This is a lesson I learned rather quickly as I had my first beta demo for friends. I have the first world about 75% designed along with the first boss. I also now have switches in the game for moving platforms and other level geometry on the fly. But that’s not as important as what I learned watching other people pick up that controller and run pixel Mark around. My game is kind of hard, but I’m really good at it. Sitting there for months alone, constantly tweaking and rebuilding and running through the first few levels in the perfect route, I couldn’t see the forest through the trees.
I was constantly upping the game on myself. This jump could be harder. This enemy could be stronger. This switch could do worse things. I thought I had a solid demo that would be somewhat challenging, but people would blow through. I was really just looking to see if people thought the platforming felt off in any way. Then the first of my friends had a rough time on the first level. Then so did the second, and third. Next thing I know, I’m am getting those looks of disbelief as they see the next level that lay before them. I was in no position to tell them I found the first couple levels easy, because they didn’t.
So now I’m taking a second look at my level design. I obviously need to pull back a bit and think more about the challenge to the end user and not the challenge to me. It was something I really needed to see and has re-centered how I approach level design from here on. I will say that just about everyone was able to finish the 5 level demo, they just lost a lot of lives getting there.

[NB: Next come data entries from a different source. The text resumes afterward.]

O 6.164 1.873 13.456
O 8.081 4.768 13.505
O 10.324 3.488 13.585
O 9.024 0.754 13.828
O 8.168 7.597 13.827
O 2.454 10.491 13.799
In 0.906 2.114 13.904
O 5.652 10.507 14.159
In 3.461 5.081 14.269
O 5.265 6.239 14.391
Si 1.147 9.858 14.492
Si 9.162 4.123 14.563
Si 5.61 1.024 14.743
O 0.175 0.074 14.994
Si 9.531 0.003 15.137
O 2.17 6.517 15.06
O 4.139 1.529 15.207
O 8.947 9.524 15.313
O 8.282 3.043 15.393
Si 8.168 8.123 15.362
O 4.024 8.242 15.633
O 1.618 2.463 15.735
O 9.833 5.031 15.743
Si 5.292 7.232 15.713
O 6.601 8.134 15.801
O 1.437 8.921 15.763
O 6.595 1.182 16.028
Si 3.144 2.391 16.134
O 3.86 3.962 16.144
Si 2.516 7.765 16.063
O 9.191 0.815 16.479
Si 7.985 1.885 16.475
O 8.893 7.266 16.503
O 5.07 6.197 16.941
Si 9.371 5.842 17.077
Si 4.621 4.724 17.423
O 2.52 7.478 17.636
O 3.14 1.898 17.66
O 5.882 3.868 17.869
O 8.171 5.099 17.873
O 7.983 2.452 17.982
O 10.525 6.121 18.173
O 0.713 0.708 18.412
Si 7.375 3.844 18.502
O 3.581 4.802 18.629
Si 1.986 1.704 18.773
O 1.353 3.115 19.248
Si 2.539 7.861 19.21
O 9.836 9.695 19.281
O 2.946 9.399 19.475
Si 10.816 10.985 19.57
Si 10.821 6.48 19.731
O 1.096 7.463 19.796
O 2.86 1.025 19.962
O 3.612 6.985 20.025
O 7.356 3.852 20.114
Si 3.743 5.39 20.139
O 9.861 1.055 20.357
O 0.078 5.071 20.515
O 9.654 7.346 20.472
Si 2.518 10.556 20.532
Si 1.215 3.917 20.645
Si 9.255 8.909 20.624
O 5.195 5.141 20.721
O 0.92 10.471 20.656
O 2.606 4.668 21.023
O 7.662 8.957 21.004
Si 6.463 4.403 21.347
Si 9.343 0.505 21.798
O 0.954 2.79 21.786
O 7.724 0.448 21.943
O 9.779 9.898 21.863
O 3.157 10.437 21.988
O 7.291 5.48 22.197
O 5.902 3.2 22.276
Si 7.201 9.92 22.254
O 5.609 9.792 22.367
O 9.997 1.428 22.949
Si 4.359 10.555 23.027
Si 0.423 2.162 23.159
O 4.837 1.052 23.396
O 9.521 4.848 23.377
O 8.826 7.297 23.45
Si 8.194 5.796 23.484
Si 5.293 2.575 23.61
O 7.789 9.62 23.758
O 1.339 1.11 24.024
O 3.93 3.326 24.171
O 0.417 3.36 24.243
O 0.806 5.921 24.346
Si 8.808 8.567 24.443
O 3.826 9.873 24.396
Si 10.677 4.76 24.471
O 6.404 2.737 24.796
O 7.418 5.547 24.856
O 2.964 7.351 24.893
O 10.25 9.089 24.903
O 5.451 8.124 25.356
Si 3.897 8.598 25.365
Si 1.911 6.268 25.463
Si 1.158 1.177 25.639
Si 3.41 3.46 25.683
O 2.696 4.891 25.931
O 8.086 8.103 25.873
O 10.116 4.751 26.008
O 10.702 1.587 26.232
O 2.296 2.316 26.219
O 1.548 10.74 26.295
Si 6.283 2.782 26.409
Si 6.578 8.114 26.488
O 4.665 3.076 26.692

A periodic cell (Ga20In20N2O147Si35Zn20, charge +3, net moment 1 μB), relaxed in r2SCAN:
244
Lattice="11 0 0 0 11 0 0 0 26.7144" pbc="T T T"
O 4.694 3.11 0.022
O 1.211 6.989 0.047
In 0.093 9.177 0.049
O 3.526 9.035 0.166
O 6.87 1.323 0.255
Zn 8.887 0.861 0.377
Zn 10.487 3.281 0.456
O 7.2 3.83 0.625
O 6.594 6.789 0.702
O 6.48 9.343 0.845
Zn 5.671 0.077 0.934
N 9.433 10.094 1.133
Ga 2.557 10.512 1.201
Zn 2.754 7.621 1.313
Zn 0.193 6.045 1.517
Zn 2.245 2.714 1.571
O 9.354 2.266 1.75
O 0.722 4.086 1.794
N 9.265 6.003 1.832
O 3.915 6.191 1.763
O 1.395 9.144 1.796
O 4.175 10.948 1.979
O 1.655 0.948 2.133
In 7.943 9.345 2.418
Zn 10.737 1.085 2.562
In 5.723 6.65 2.584
O 9.818 10.405 2.636
In 7.863 3.41 2.703
O 1.321 6.76 2.98
O 3.046 3.409 3.14
O 6.366 2.237 3.467
In 2.908 5.464 3.451
O 7.361 7.733 3.523
O 6.896 5.161 3.583
O 3.415 8.7 3.607
O 6.545 10.467 3.568
Ga 8.718 6.166 3.715
Ga 1.489 8.537 3.662
Ga 4.618 10.131 3.694
In 0.343 3.758 3.842
Zn 4.536 2.523 3.933
O 9.335 4.227 4.133
Zn 1.974 0.814 4.212
O 0.291 1.783 4.35
O 3.898 0.669 4.505
O 4.548 6.368 4.466
Ga 6.992 0.948 4.62
O 0.868 10.065 4.617
O 9.78 7.059 4.869
O 8.691 1.421 5.106
Zn 10.117 0.115 5.196
O 1.607 4.789 5.207
Ga 5.854 5.173 5.271
Zn 6.929 8.575 5.399
O 4.578 3.771 5.537
O 1.809 7.826 5.528
Ga 3.774 7.856 5.521
O 5.049 9.279 5.514
O 8.379 9.741 6.078
Ga 2.831 3.718 6.229
In 0.22 6.439 6.207
O 6.62 6.733 6.182
O 6.204 1.028 6.318
In 9.162 3.182 6.251
O 7.188 4.194 6.255
O 2.514 1.872 6.395
Ga 1.15 9.52 6.472
In 4.207 0.295 6.575
O 0.046 0.026 6.924
O 9.633 5.154 7.048
O 3.954 6.85 7.082
Ga 7.908 5.801 7.16
O 2.791 9.869 7.22
Zn 6.27 2.824 7.303
O 10.974 3.019 7.324
Zn 7.771 0.322 7.423
Ga 0.967 1.506 7.45
O 10.954 8.404 7.468
Ga 9.142 8.905 7.551
O 8.136 2.216 7.987
O 2.891 4.225 7.965
Zn 5.639 7.087 8.06
O 1.02 6.117 8.21
O 8.447 7.34 8.17
Ga 2.911 6.081 8.394
O 4.468 0.643 8.624
Zn 10.969 4.485 8.657
O 8.379 10.077 8.804
Zn 3.364 2.566 8.894
O 6.948 5.55 8.858
O 5.542 8.769 8.915
O 5.476 3.091 8.989
O 1.719 1.472 9.116
In 3.654 9.682 9.164
Ga 0.637 7.867 9.283
O 2.55 7.78 9.547
O 4.278 5.94 9.726
Ga 8.685 6.236 9.746
Ga 8.58 2.655 9.752
Ga 5.63 4.669 9.913
O 9.352 4.41 10.014
O 9.968 1.507 10.065
O 0.453 9.604 10.063
Zn 9.775 10.575 10.119
O 10.31 7.073 10.253
In 6.963 8.973 10.396
In 5.261 1.384 10.494
Ga 0.67 1.988 10.516
O 3.749 2.787 10.821
O 0.965 3.83 10.774
O 3.493 10.577 11.041
O 7.35 2.135 11.052
O 7.844 7.129 11.119
Ga 3.703 7.097 11.175
O 6.057 10.657 11.321
O 8.672 9.743 11.568
Ga 2.648 3.92 11.664
O 5.97 4.761 11.694
In 1.569 10.125 11.733
O 5.315 7.92 11.847
Zn 10.535 4.691 11.905
O 0.901 1.113 12.088
O 3.001 5.67 12.195
In 9.645 7.95 12.253
O 2.704 8.261 12.291
In 7.545 0.368 12.546
Zn 6.966 3.4 12.639
O 10.768 6.306 12.837
In 6.69 6.418 12.773
In 4.353 9.655 12.815
Zn 1.439 7.066 13.21
O 0.306 9.06 13.281
O 2.507 3.425 13.413
O 6.128 1.896 13.452
O 8.086 4.767 13.486
O 10.316 3.487 13.569
O 9.019 0.765 13.81
O 8.153 7.588 13.802
O 2.44 10.487 13.785
In 0.88 2.098 13.903
O 5.669 10.527 14.137
In 3.431 5.053 14.272
O 5.246 6.209 14.366
Si 1.131 9.851 14.478
Si 9.163 4.127 14.556
Si 5.592 1.041 14.746
O 0.161 0.069 14.978
Si 9.515 0.003 15.121
O 2.152 6.5 15.066
O 4.113 1.511 15.21
Si 8.153 8.117 15.339
O 8.917 9.526 15.274
O 8.28 3.045 15.377
O 4.012 8.232 15.579
O 1.601 2.46 15.73
O 9.832 5.036 15.734
Si 5.275 7.214 15.682
O 1.426 8.91 15.743
O 6.584 8.118 15.766
O 6.583 1.201 16.021
Si 3.124 2.381 16.139
O 3.846 3.95 16.14
Si 2.511 7.762 16.052
O 9.176 0.81 16.465
Si 7.982 1.892 16.467
O 8.887 7.271 16.479
O 5.042 6.194 16.916
Si 9.371 5.853 17.067
Si 4.614 4.719 17.414
O 2.542 7.505 17.627
O 3.129 1.898 17.665
O 5.887 3.874 17.844
O 8.172 5.11 17.863
O 7.991 2.46 17.97
O 10.521 6.145 18.163
O 0.714 0.715 18.427
Si 7.377 3.851 18.486
O 3.59 4.795 18.633
Si 1.986 1.712 18.789
Si 2.556 7.875 19.206
O 1.353 3.121 19.264
O 9.839 9.712 19.301
O 2.962 9.409 19.489
Si 10.826 10.995 19.592
Si 10.828 6.497 19.722
O 1.111 7.47 19.782
O 2.865 1.038 19.976
O 3.632 6.991 20.011
O 7.351 3.851 20.098
Si 3.75 5.396 20.139
O 9.882 1.068 20.388
O 0.076 5.088 20.506
O 9.67 7.361 20.48
Si 2.532 10.566 20.544
Si 1.215 3.94 20.649
Si 9.268 8.92 20.641
O 5.192 5.135 20.742
O 0.933 10.474 20.673
O 2.604 4.692 21.024
O 7.677 8.965 21.029
Si 6.486 4.422 21.338
Si 9.364 0.512 21.826
O 0.952 2.835 21.814
O 9.794 9.903 21.889
O 7.745 0.459 21.979
O 3.176 10.462 22.001
O 7.343 5.52 22.137
O 5.973 3.242 22.326
Si 7.219 9.929 22.276
O 5.629 9.804 22.386
O 10.018 1.432 22.982
Si 4.384 10.585 23.031
Si 0.434 2.186 23.177
O 4.876 1.08 23.396
O 9.547 4.863 23.38
Si 8.218 5.814 23.445
O 8.868 7.307 23.459
Si 5.344 2.594 23.635
O 7.8 9.619 23.786
O 1.372 1.143 24.037
O 3.981 3.344 24.204
O 0.415 3.369 24.288
O 0.834 5.935 24.369
Si 8.838 8.575 24.45
O 3.86 9.915 24.412
Si 10.695 4.784 24.479
O 6.441 2.73 24.847
O 7.4 5.541 24.794
O 3.008 7.38 24.881
O 10.271 9.11 24.923
O 5.484 8.142 25.363
Si 3.934 8.631 25.363
Si 1.965 6.295 25.455
Si 1.185 1.198 25.646
Si 3.449 3.485 25.707
O 2.738 4.92 25.944
O 8.122 8.077 25.881
O 10.11 4.789 26.021
O 10.72 1.578 26.25
O 2.315 2.35 26.242
O 1.581 10.763 26.302
Si 6.304 2.788 26.454
Si 6.611 8.124 26.49
In 8.195 5.596 26.648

It’s also nice because I was worried I was running through all my tricks really fast. But now being able to stretch things out a bit more, I can make each level it’s own challenge in a slow ramp up to the real stuff instead of front loading everything.
On the art side, I’ve decided to throw away the pixel art. Well, sort of. I’m not going to create pixel art in the traditional sense, but I’ll be hand drawing the art in a pixelized style. I think this will help the game look better (as I know how to draw better than I know how to pixel) and give it a more cohesive look to tie into the comic.
And obviously the end of the year release date is officially out the window. The engine is pretty much done save for some scripting I need to clean up. It was fun building my own engine from scratch, but I’m not sure I’ll be doing that for my next project. Anyway, I feel like an official game studio now as I’m announcing a delay into the first half of 2013 for Otis. We will announce a more solid release date when we have it.